Oh, my gosh. Thanks for the Hero/Antagonist link. I write a little here and there, trying to become more consistent and serious, and this article is perfect. I have antagonist-creation problems.

Putting Avengers and Megamind on my DVD watching list. I rarely go to the movies. Definitely made an exception for the second and third LOTR movies two years ago (missed Fellowship by one night because I didn’t think our local theater was doing the marathon) – and the Hobbit 1, though I had to settle for regular and not 3D. Have fingers crossed that TPTB will replay Hobbit 1 before opening Hobbit 2, we’ll see!

I’ve been thinking about this, and I still think my answer should be just about everything?

I’m not that “villainy” personally; think that’s my biggest stumbling block. I don’t want cardboard, stereotyped villains either. They definitely need an edge though, and to be believable.

I have a couple of books that are supposed to help, but haven’t found the right combination, especially for one of my long-term villains.

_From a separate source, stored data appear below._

Task: estimate the r²SCAN result for the (11-20) surface of CaCdPH (P63mc) (8.4 Å film).
Answer: E_surf 0.75 J/m²

Task: estimate the r²SCAN result for the (1 0 1) face of AlTa2 (I4/mcm) (9.9 Å film).
Answer: E_surf 2.54 J/m²

Task: estimate the GGA-PBEsol result for the (1 1 1) face of vacancy-ordered double perovskite Cs2TeBr6 (12.6 Å film).
Answer: E_surf 0.06 J/m²

Task: estimate the GGA-PBEsol result for the (10-10) face of Al3IrTa2 (P6_3/mmc) (13.3 Å film).
Answer: E_surf 2.08 J/m²

Task: estimate the GGA-PBEsol result for the (1 1 0) face of RhLaGe (C2/m) (8.2 Å film).
Answer: E_surf 1.49 J/m²

Task: estimate the DFT-LDA result for the (10-10) face of Al3NiTi2 (P6_3/mmc) (13.2 Å film) (remark: doubtful: it includes the strain energy of another functional's geometry).
Answer: E_surf 1.99 J/m²

Q: What does GGA-PBEsol give for the (0 1 0) face of VTi2HfO8 (Immm) (9.8 Å film)?
A: The E_surf is 0.58 J/m².

Task: estimate the GGA-PBEsol result for the (1 1 0) face of IrRaNaH6 (F-43m) (8.4 Å film) (remark: doubtful: the cells may differ in a second way, such as a distortion that only some of them made, so their differences needn't come from the stated change).
Answer: E_surf 0.40 J/m²

Q: What does GGA-PBEsol give for the (11-20) face of CuAuPt2 (R-3m) (12.4 Å film)?
A: The E_surf is 2.03 J/m².

Q: What does r²SCAN give for the (1 1 0) face of GaAu2Zr (Fm-3m) (11.6 Å film)?
A: The E_surf is 1.12 J/m².

Task: estimate the vdW-DF result for the (100) surface of AgAl (P4/mmm) (12.8 Å film) (remark: doubtful: it includes the strain energy of another functional's geometry).
Answer: E_surf 0.79 J/m²

Task: estimate the PET-OMAD-S (machine-learned potential) result for the (10-10) surface of CaAuAl (P-62m) (12.3 Å film).
Answer: E_surf 0.87 J/m²

Task: estimate the MACE-MPA-0 (machine-learned potential) result for the (0 1 0) face of Pt2MgSi2 (C2/m) (6.8 Å film).
Answer: E_surf 1.60 J/m²

Task: estimate the GGA-PBEsol result for the (010) surface of PtSn2 (P21/c) (9.9 Å film).
Answer: E_surf 0.95 J/m²

Task: estimate the MACE-MPA-0 (machine-learned potential) result for the (1 0 0) face of Hf3Ca2O8 (C2/m) (15.7 Å film).
Answer: E_surf 0.75 J/m²

Q: What does HSE give for the (1 1 0) face of CdMg2N2 (I4/mmm) (6.6 Å film) (remark: doubtful: it includes the strain energy of another functional's geometry)?
A: The E_surf is 0.52 J/m².

Task: estimate the HSE result for the (10-10) face of AuNiPd2 (R-3m) (7.9 Å film) (remark: doubtful: it includes the strain energy of another functional's geometry).
Answer: E_surf 1.49 J/m²

Task: estimate the GGA-PBEsol result for the (1 1 0) face of ZnNi2Mo (P4/mmm) (11.1 Å film).
Answer: E_surf 2.48 J/m²

Task: estimate the GGA-PBEsol result for the (1 0 0) face of Cu5Rh (Cmmm) (7.3 Å film).
Answer: E_surf 2.00 J/m²

Task: estimate the r²SCAN result for the (0001) face of Cu2Pt3 (R-3m) (10.8 Å film).
Answer: E_surf 1.05 J/m²

Task: estimate the r2SCAN+SOC result for the (1 1 0) face of NbTa3C (C2/m) (6.3 Å film) (remark: doubtful: it includes the strain energy of another functional's geometry).
Answer: E_surf 3.29 J/m²

Q: What does DFT-LDA give for the (101) surface of Zr3Ir (I-42m) (12.5 Å film) (remark: doubtful: it includes the strain energy of another functional's geometry)?
A: The E_surf is 2.17 J/m².

Q: What does r²SCAN give for the (1 1 0) face of NbZr2HfN4 (P4/mmm) (9.0 Å film)?
A: The E_surf is 1.46 J/m².

Q: What does HSE give for the (1 0 0) face of GaIn2Mg5 (I4/mmm) (6.7 Å film) (remark: doubtful: it includes the strain energy of another functional's geometry)?
A: The E_surf is 0.66 J/m².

In that series of stories the protagonist is at the top of the usual food chain, and works for the government. His long-term antagonist needs to be on or above that level, but outside the government, so they have to meet on equal-but-not-equal ground.

Creating a believable background for this antagonist is where I’m stuck right now. I’m considering changing him to be the son of a man who made the bulk of the family’s money, instead of the man himself, because of the age difference and the time necessary to make such amounts of $$. The antagonist needs to be involved elsewhere, and can’t be two places at once.

Am I making any sense? Still working on it all.

Theresa

I always find that the most important part of a rounded villain is their principals. What do they think is right and wrong? How passionate are they, and how far are they willing to go to defend that belief? By nature, these principals should be opposing the desires or opinions of the protagonist, moral or not.

Those principals are rooted in the villain’s back-story, as it is their experiences that eventually yielded those beliefs. They might have really good reasons for why they act the way they do.

What about your villain’s story makes him the man he is? What’s his relationship with his father, who made the family fortune? How was he raised? How did that shape his view of the world? What does he want most out of life, and what is he the most afraid of? Which of these two things drives him the most?